**What you need to do:**
Use the pull request description to answer these short questions.
1. Which state was added to `Transaction.StateMachine.RequestStreamState`?
2. What is the new name of `succeedRequest`?
3. In which two places is `requestBodyStreamSent()` implemented?

**Passage to read:**
________________________

The PR is sadly quite complex but I think the description captures the
changes quite well.

This is foundational work needed to properly support HTTP trailers and
scenarios where the server sends a complete response before the client
finishes uploading (e.g., early rejection, 100-continue flows, or
bidirectional streaming protocols).

## Changes

### State Machine Improvements

- **Added `endForwarded` state** to
`Transaction.StateMachine.RequestStreamState`
- This new state distinguishes between "request data forwarded to the
channel" and "request data written to the network"
- Properly handles the race condition where response completes before
the request write completes

- **Renamed `succeedRequest` → `forwardResponseEnd`** in both
`HTTPRequestStateMachine.Action` and
`HTTP1ConnectionStateMachine.Action`
- Better reflects the semantic meaning: we're forwarding the end of the
response stream, not necessarily succeeding the entire request yet
  - More accurate naming for bidirectional streaming scenarios

### Protocol Changes

- **Added `requestBodyStreamSent()` to `HTTPExecutableRequest`
protocol**
- Called by the channel handler when the request body stream has been
fully written to the network
- Allows proper coordination between request and response stream
completion
  - Implemented in both `Transaction` and `RequestBag`

### Request State Machine Updates

- **Updated `FinalSuccessfulRequestAction`**
- Changed `.sendRequestEnd(EventLoopPromise<Void>?)` to simpler
`.requestDone`
- Added `.none` case for when response completes but request is still
in-flight
- Removed the need to pass promises around, simplifying the state
machine

- **`sendRequestEnd` action now includes
`FinalSuccessfulRequestAction`**
- Allows the state machine to signal what should happen after the
request completes
- Enables proper cleanup coordination (idle connection, close, or
continue)

________________________

**Data to examine:**
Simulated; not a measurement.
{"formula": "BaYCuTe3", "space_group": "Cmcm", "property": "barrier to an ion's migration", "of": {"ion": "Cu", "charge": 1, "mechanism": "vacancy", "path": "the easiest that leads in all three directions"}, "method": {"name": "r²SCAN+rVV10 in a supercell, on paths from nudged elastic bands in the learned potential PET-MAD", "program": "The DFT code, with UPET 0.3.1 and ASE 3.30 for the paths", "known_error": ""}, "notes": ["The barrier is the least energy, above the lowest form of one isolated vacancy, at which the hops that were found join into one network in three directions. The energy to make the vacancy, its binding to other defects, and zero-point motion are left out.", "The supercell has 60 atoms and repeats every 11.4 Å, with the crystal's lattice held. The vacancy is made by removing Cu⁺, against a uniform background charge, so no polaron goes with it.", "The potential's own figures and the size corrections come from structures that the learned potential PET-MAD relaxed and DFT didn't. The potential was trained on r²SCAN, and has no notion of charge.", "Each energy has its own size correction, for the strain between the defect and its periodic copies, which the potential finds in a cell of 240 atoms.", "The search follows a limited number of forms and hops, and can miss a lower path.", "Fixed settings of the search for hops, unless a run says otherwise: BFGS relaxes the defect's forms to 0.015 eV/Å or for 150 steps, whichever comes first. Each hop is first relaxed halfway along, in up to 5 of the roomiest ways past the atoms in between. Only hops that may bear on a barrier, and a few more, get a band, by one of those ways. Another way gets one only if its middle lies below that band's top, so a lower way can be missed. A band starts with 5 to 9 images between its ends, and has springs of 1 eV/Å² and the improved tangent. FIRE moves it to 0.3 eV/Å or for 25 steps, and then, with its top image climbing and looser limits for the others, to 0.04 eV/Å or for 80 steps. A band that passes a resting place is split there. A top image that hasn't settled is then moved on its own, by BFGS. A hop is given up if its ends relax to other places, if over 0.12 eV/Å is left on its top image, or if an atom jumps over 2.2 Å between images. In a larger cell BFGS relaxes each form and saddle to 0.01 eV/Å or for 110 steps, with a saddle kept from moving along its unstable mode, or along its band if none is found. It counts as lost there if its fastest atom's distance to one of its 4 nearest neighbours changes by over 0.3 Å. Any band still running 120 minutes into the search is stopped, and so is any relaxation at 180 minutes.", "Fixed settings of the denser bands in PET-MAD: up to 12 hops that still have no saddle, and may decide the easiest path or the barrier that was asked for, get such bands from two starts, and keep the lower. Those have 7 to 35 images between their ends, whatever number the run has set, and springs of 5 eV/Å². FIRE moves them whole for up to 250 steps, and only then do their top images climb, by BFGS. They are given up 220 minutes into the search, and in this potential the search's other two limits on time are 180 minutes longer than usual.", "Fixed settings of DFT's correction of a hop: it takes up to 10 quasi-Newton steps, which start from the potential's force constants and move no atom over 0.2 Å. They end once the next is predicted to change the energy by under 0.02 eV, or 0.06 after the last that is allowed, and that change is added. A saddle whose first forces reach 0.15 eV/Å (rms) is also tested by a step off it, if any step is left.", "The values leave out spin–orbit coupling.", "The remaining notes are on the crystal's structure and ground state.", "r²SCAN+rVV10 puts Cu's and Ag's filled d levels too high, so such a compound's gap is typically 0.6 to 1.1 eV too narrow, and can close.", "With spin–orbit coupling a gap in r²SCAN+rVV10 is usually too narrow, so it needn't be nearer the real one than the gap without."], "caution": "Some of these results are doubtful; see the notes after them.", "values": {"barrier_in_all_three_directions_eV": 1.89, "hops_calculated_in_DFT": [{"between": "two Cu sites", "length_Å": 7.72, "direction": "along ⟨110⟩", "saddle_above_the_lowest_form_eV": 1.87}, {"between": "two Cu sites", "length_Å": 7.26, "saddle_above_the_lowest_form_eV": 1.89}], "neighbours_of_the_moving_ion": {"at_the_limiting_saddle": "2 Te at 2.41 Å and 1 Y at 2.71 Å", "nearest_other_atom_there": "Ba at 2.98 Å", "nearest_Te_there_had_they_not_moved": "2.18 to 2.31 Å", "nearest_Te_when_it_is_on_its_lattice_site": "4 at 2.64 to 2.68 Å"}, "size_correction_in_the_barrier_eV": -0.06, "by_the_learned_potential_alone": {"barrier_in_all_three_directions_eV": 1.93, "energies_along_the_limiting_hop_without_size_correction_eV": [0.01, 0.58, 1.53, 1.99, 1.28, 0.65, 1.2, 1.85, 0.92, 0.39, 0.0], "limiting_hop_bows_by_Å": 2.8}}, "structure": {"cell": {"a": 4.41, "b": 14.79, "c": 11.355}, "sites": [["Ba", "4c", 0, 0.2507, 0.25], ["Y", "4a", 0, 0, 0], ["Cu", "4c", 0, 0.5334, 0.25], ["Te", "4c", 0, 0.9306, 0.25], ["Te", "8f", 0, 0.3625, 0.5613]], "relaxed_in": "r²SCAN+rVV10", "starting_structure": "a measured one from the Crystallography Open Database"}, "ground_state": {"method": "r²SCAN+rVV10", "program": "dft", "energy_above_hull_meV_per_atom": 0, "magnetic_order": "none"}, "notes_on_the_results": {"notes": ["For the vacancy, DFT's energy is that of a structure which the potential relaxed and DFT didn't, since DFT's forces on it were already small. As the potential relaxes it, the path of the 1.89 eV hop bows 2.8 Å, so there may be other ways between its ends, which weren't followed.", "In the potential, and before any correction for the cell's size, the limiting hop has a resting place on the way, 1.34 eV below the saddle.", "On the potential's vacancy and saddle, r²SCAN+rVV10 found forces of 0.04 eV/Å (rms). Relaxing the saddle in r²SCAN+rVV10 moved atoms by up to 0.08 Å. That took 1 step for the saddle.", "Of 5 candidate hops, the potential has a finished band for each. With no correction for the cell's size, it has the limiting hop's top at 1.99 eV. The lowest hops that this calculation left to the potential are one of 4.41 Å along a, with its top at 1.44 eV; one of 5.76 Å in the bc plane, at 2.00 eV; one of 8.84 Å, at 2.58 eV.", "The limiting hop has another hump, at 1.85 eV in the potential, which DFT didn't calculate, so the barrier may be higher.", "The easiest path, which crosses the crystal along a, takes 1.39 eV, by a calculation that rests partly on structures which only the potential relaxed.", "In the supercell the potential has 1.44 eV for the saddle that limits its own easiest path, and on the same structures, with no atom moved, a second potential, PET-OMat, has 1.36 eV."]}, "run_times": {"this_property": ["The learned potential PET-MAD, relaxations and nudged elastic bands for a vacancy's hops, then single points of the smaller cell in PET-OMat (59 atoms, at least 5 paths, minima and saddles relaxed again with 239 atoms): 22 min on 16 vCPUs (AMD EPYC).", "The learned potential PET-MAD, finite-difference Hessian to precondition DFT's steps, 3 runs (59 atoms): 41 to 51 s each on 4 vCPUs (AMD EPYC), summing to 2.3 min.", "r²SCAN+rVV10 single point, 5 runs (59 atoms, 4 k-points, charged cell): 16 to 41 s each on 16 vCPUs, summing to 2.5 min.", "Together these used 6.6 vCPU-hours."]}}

________________________

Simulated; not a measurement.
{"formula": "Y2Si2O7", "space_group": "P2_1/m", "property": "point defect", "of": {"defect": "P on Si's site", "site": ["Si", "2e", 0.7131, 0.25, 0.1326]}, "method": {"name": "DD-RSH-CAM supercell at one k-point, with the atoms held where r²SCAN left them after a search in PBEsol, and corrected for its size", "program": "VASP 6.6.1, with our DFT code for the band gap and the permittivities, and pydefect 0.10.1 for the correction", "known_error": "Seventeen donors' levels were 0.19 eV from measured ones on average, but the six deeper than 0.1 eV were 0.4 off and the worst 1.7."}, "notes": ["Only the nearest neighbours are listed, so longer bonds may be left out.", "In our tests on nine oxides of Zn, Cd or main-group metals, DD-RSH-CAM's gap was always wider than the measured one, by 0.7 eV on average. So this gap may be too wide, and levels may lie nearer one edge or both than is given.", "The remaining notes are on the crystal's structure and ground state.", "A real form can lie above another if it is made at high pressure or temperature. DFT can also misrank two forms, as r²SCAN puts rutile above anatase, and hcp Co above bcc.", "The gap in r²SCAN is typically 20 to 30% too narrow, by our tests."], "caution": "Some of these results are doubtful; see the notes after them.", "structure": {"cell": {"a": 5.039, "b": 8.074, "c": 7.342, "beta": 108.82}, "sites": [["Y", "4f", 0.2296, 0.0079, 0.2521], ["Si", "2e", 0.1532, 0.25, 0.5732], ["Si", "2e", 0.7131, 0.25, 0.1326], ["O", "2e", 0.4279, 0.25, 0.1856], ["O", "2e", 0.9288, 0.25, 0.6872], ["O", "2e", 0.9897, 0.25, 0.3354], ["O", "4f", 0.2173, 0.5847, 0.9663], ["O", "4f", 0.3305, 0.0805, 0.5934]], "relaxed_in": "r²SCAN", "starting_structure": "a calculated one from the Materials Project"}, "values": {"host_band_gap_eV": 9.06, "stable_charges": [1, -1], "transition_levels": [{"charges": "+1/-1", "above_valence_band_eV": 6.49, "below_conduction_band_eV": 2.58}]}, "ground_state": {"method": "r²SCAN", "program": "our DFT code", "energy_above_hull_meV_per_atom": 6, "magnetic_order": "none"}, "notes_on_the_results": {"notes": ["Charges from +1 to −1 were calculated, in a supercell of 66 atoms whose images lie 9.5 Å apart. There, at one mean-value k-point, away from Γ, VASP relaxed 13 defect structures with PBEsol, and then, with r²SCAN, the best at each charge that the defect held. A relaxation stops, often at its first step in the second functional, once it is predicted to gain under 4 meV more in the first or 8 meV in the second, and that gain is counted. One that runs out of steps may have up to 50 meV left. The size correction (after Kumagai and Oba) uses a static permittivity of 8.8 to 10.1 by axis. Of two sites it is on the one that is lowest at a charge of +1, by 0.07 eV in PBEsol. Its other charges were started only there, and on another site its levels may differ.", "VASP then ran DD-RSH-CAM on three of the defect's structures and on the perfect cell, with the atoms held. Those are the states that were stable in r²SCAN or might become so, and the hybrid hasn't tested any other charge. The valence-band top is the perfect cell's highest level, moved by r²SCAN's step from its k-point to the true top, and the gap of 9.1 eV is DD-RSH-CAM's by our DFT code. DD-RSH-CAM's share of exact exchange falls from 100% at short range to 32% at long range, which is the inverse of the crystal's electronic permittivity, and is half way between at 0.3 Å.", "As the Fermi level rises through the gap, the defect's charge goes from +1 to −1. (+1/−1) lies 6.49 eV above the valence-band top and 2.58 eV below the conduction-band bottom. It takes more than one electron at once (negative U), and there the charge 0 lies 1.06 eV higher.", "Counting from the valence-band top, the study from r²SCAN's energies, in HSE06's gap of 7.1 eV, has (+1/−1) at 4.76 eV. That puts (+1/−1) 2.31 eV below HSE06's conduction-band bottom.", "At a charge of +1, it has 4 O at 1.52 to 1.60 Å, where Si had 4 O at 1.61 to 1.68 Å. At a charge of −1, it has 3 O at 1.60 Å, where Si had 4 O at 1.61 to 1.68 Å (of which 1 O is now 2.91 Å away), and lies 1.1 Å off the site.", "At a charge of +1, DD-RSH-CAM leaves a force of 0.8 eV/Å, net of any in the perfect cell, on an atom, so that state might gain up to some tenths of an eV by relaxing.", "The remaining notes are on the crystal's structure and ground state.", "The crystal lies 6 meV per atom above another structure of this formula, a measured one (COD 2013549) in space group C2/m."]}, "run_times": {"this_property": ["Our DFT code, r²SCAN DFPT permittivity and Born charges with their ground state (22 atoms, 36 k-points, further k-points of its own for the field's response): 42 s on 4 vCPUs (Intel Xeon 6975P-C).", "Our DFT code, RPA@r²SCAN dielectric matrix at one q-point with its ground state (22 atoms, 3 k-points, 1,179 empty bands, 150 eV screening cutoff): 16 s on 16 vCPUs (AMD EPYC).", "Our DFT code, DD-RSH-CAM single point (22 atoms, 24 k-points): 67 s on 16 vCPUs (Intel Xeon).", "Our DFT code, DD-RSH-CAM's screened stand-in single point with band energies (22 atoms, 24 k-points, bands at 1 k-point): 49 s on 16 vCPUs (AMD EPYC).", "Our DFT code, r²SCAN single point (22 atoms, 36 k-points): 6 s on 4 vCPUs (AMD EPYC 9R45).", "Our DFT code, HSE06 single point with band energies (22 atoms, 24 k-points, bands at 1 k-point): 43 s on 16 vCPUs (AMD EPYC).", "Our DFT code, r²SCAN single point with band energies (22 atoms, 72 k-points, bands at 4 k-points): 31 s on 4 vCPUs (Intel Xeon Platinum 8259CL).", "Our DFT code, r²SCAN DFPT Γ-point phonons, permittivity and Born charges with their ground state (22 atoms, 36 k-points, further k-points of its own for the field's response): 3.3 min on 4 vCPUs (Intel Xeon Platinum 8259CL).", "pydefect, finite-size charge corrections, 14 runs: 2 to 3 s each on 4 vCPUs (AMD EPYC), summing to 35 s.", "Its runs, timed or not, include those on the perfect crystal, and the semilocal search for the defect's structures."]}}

________________________

**Task answer:**
1. `endForwarded`
2. `forwardResponseEnd`
3. `Transaction` and `RequestBag`